TASK PROMPT: In the predFC documentation, what is the default value of prior.count in the usage lines?

PROVIDED PASSAGE:
Last data update: 2014.03.03

R: Predictive log-fold changes
predFCR Documentation

Predictive log-fold changes

Description

Computes estimated coefficients for a NB glm in such a way that the log-fold-changes are shrunk towards zero.

Usage

## S3 method for class 'DGEList'
predFC(y, design=NULL, prior.count=0.125, offset=NULL, dispersion=NULL, weights=NULL, ...)
## Default S3 method:
predFC(y, design=NULL, prior.count=0.125, offset=NULL, dispersion=0, weights=NULL, ...)

Arguments

y

a matrix of counts or a DGEList object

design

the design matrix for the experiment

prior.count

the average prior count to be added to each observation. Larger values produce more shrinkage.

offset

numeric vector or matrix giving the offset in the log-linear model predictor, as for glmFit. Usually equal to log library sizes.

dispersion

numeric vector of negative binomial dispersions.

weights

optional numeric matrix giving observation weights

...

other arguments are passed to glmFit.

Details

This function computes predictive log-fold changes (pfc) for a NB glm. The pfc are posterior Bayesian estimators of the true log-fold-changes. They are predictive of values that might be replicated in a future experiment.

Specifically the function adds a small prior count to each observation before estimating the glm. The actual prior count that is added is proportion to the library size. This has the effect that any log-fold-change that was zero prior to augmentation remains zero and non-zero log-fold-changes are shrunk towards zero.

RECORD EXCERPTS:
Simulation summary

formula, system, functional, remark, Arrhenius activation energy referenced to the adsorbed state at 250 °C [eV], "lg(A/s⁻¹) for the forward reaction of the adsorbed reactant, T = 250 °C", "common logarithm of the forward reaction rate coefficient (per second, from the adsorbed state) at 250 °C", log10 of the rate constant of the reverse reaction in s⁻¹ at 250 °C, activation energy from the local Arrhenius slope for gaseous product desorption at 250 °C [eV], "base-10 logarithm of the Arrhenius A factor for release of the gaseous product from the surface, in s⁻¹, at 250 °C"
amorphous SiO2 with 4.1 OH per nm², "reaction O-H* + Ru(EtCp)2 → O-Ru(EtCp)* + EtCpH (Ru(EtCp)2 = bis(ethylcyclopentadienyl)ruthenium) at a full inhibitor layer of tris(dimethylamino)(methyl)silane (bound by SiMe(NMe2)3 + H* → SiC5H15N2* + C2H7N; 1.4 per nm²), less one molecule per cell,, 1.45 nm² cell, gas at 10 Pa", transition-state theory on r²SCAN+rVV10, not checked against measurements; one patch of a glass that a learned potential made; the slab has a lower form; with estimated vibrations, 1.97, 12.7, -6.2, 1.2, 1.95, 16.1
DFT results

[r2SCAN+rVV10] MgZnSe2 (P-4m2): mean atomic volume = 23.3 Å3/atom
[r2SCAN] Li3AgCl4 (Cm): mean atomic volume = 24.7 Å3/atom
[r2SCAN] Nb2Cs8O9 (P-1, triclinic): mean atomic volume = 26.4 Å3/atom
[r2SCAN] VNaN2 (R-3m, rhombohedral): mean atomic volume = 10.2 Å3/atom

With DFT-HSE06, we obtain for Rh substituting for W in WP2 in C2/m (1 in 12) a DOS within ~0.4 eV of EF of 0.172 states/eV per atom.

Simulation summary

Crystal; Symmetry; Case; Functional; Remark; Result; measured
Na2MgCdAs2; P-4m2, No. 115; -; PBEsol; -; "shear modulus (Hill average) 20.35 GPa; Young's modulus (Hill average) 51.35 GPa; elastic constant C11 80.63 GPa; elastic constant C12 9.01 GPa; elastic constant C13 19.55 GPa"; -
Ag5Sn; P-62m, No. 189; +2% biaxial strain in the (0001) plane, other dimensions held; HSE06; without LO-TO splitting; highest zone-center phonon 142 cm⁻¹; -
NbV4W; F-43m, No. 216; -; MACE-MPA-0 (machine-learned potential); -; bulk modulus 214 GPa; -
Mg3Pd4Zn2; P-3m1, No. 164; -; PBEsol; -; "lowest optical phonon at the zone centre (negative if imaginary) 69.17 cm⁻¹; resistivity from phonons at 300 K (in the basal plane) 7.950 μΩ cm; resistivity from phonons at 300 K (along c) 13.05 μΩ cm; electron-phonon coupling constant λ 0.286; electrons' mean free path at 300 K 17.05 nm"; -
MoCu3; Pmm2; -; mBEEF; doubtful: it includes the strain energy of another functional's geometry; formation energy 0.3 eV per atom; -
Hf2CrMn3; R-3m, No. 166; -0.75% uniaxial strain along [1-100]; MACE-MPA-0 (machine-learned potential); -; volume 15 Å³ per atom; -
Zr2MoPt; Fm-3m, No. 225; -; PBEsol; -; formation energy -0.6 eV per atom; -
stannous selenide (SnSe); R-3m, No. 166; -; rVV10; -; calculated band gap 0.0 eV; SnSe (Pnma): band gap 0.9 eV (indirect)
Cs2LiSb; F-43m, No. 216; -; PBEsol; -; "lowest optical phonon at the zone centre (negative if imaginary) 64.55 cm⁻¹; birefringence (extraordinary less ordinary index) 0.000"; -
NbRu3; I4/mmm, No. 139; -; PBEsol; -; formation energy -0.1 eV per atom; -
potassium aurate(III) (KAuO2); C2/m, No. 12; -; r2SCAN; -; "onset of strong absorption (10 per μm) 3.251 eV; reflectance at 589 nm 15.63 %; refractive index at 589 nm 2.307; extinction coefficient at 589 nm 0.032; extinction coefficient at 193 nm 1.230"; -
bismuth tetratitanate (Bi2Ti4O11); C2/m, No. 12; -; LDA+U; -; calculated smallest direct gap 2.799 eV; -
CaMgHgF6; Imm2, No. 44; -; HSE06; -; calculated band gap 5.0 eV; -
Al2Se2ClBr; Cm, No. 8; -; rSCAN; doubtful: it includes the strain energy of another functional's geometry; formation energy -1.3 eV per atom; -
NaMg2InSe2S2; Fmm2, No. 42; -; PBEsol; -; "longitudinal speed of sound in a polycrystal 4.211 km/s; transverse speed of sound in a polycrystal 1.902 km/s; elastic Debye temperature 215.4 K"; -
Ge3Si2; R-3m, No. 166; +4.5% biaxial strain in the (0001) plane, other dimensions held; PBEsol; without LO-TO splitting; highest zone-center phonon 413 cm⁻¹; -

YOUR SOLUTION: 0.125